Part 1

These materials are for the first part of the regular expression workshop.

You may find this cheatsheet to be a useful reference.

What are regular expressions?

Regular expressions are patterns we can use to search text. These patterns are built using a special syntax that allows us to express different concepts, such as character classes, repetition, and the beginning and end of text. This syntax can vary across different implementations of regular expressions (in different programming languages), but there are some common components.

Regular expression is often shortened to regex (say: reg-ex).

Why use regular expressions?

Regular expressions let us extract information from text or change text when 1) there is some structure, but 2) the specific content may vary.

For example, if we’re working with tweets:

Looking for #EarthDay fun? Look no further!

Register for our all-day event: https://t.co/OVnjNU2ZXb

Set a reminder to watch on https://t.co/z1RgZwQkWS:
🛰️ 11am ET - Q&A with astronauts in space, hosted by @ShawnMendes
🌳 3pm ET - #NASAScience Live Q&A with @NASAClimate experts pic.twitter.com/B6WnYYHcBl
— NASA (@NASA) April 22, 2021

How do we get the links or hash tags out? We know there are links and hash tags. We can identify them with @ or #, which provides some structure. But the content (the specific link or hash tag) differs.

The data we’re going to work with is copied from a list of astronauts from Wikipedia with a few minor edits:

    United States male Joseph M. Acaba
    United States male Loren Acton
    United States male James Adamson
    Soviet Union Russia male Viktor M. Afanasyev
    Kazakhstan male Aydyn Aimbetov, first cosmonaut by KazCosmos-selection in space
    United States male Thomas Akers
    Japan male Toyohiro Akiyama, the first business-sponsored hi space traveler and the first Japanese person in space
    Soviet Union male Vladimir Aksyonov
    Saudi Arabia male Sultan Salman Al Saud, first Saudi Arabian in space, only royal person in space, first Middle Eastern person in space
    United States male Buzz Aldrin, moonwalked, flew on Apollo 11; second person to walk on the Moon
    Bulgaria male Aleksandr Panayotov Aleksandrov
    Soviet Union male Aleksandr Pavlovich Aleksandrov
    United States male Andrew M. Allen
    United States male Joseph P. Allen
    United Arab Emirates male Hazza Al Mansouri, first UAE astronaut
    United States male Scott Altman
    United States male William Anders, first Asian-born person in space (born in Hong Kong, but an American citizen)
+ + + + + + +
**INSTRUCTIONS TO FOLLOW:**
According to the text on regular expressions above:
(a) What is "regular expression" often shortened to?
(b) At what time does the NASA tweet say the Q&A with astronauts in space takes place?
(c) Who was the first UAE astronaut?
+ + + + + + +
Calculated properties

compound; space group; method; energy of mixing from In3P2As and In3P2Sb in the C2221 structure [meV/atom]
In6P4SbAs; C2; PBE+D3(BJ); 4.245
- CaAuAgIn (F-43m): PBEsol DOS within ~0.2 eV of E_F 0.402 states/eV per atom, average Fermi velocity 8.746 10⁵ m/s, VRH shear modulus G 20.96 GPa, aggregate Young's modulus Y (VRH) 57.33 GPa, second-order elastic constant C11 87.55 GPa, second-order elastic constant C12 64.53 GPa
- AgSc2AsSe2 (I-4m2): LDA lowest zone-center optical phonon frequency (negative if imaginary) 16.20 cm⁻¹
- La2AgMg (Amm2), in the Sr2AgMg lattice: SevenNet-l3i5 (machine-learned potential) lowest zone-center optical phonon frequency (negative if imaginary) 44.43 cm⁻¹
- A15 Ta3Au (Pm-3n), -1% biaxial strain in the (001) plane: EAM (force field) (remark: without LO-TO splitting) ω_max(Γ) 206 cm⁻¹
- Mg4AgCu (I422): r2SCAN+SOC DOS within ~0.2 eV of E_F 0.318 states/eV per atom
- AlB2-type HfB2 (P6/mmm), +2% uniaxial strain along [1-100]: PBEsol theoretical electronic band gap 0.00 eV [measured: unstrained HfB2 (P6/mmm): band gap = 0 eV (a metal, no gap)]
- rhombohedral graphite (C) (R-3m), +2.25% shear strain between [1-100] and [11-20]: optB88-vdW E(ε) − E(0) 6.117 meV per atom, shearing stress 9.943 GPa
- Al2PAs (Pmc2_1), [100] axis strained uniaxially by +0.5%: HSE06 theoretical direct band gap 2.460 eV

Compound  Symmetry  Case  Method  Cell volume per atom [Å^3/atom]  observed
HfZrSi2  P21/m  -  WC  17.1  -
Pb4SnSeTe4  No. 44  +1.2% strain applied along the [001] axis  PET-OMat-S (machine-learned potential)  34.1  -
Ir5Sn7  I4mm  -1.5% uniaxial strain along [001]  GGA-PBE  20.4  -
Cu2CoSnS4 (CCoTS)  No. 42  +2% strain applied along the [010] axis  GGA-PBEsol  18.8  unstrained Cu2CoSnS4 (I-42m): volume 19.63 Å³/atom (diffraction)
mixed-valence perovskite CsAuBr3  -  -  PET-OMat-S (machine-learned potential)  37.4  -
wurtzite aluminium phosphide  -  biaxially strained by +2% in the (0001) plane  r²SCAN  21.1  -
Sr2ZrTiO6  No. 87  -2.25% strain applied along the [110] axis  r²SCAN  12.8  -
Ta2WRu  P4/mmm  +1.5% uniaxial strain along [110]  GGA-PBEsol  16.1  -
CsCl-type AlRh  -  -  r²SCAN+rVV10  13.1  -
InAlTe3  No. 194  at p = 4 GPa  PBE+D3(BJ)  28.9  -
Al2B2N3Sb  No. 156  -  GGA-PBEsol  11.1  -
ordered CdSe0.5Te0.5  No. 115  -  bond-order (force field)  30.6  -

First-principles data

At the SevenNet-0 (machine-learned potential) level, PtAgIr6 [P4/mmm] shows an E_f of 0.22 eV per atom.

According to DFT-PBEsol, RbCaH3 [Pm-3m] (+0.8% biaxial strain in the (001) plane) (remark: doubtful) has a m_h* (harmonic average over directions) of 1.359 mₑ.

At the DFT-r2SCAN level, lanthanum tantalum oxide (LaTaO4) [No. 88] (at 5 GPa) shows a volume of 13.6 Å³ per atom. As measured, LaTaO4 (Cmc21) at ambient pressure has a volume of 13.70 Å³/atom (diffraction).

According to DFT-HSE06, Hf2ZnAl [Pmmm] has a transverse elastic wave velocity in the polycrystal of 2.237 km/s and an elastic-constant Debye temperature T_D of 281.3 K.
+ + + + + + +
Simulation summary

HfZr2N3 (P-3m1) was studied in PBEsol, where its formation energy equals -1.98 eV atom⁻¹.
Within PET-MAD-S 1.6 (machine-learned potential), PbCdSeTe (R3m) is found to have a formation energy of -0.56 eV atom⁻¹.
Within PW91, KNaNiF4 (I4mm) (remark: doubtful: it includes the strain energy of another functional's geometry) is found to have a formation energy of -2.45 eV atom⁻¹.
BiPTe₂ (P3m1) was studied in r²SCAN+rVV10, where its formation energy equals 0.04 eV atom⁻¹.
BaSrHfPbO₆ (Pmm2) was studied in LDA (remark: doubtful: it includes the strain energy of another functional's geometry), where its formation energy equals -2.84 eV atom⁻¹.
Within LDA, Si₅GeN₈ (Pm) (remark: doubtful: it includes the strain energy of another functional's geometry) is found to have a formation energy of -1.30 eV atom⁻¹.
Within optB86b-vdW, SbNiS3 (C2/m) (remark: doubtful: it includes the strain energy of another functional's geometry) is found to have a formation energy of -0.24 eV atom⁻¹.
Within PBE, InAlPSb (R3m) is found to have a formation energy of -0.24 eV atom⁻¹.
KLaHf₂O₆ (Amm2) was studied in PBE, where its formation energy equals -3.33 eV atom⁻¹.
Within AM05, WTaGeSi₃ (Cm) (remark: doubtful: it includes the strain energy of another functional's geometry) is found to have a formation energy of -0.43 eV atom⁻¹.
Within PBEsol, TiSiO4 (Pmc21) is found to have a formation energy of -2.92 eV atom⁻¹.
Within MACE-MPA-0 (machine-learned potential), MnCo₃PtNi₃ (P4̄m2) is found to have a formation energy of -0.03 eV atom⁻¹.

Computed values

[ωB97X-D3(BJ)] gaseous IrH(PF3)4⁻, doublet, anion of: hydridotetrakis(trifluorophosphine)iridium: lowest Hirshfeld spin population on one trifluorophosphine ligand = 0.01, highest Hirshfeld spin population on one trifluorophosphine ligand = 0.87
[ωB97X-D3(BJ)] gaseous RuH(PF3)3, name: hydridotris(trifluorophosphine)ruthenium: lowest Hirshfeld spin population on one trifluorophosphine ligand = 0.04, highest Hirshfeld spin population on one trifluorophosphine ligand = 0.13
+ + + + + + +
**RESPONSE BELOW:**
(a) Regex
(b) 11am ET
(c) Hazza Al Mansouri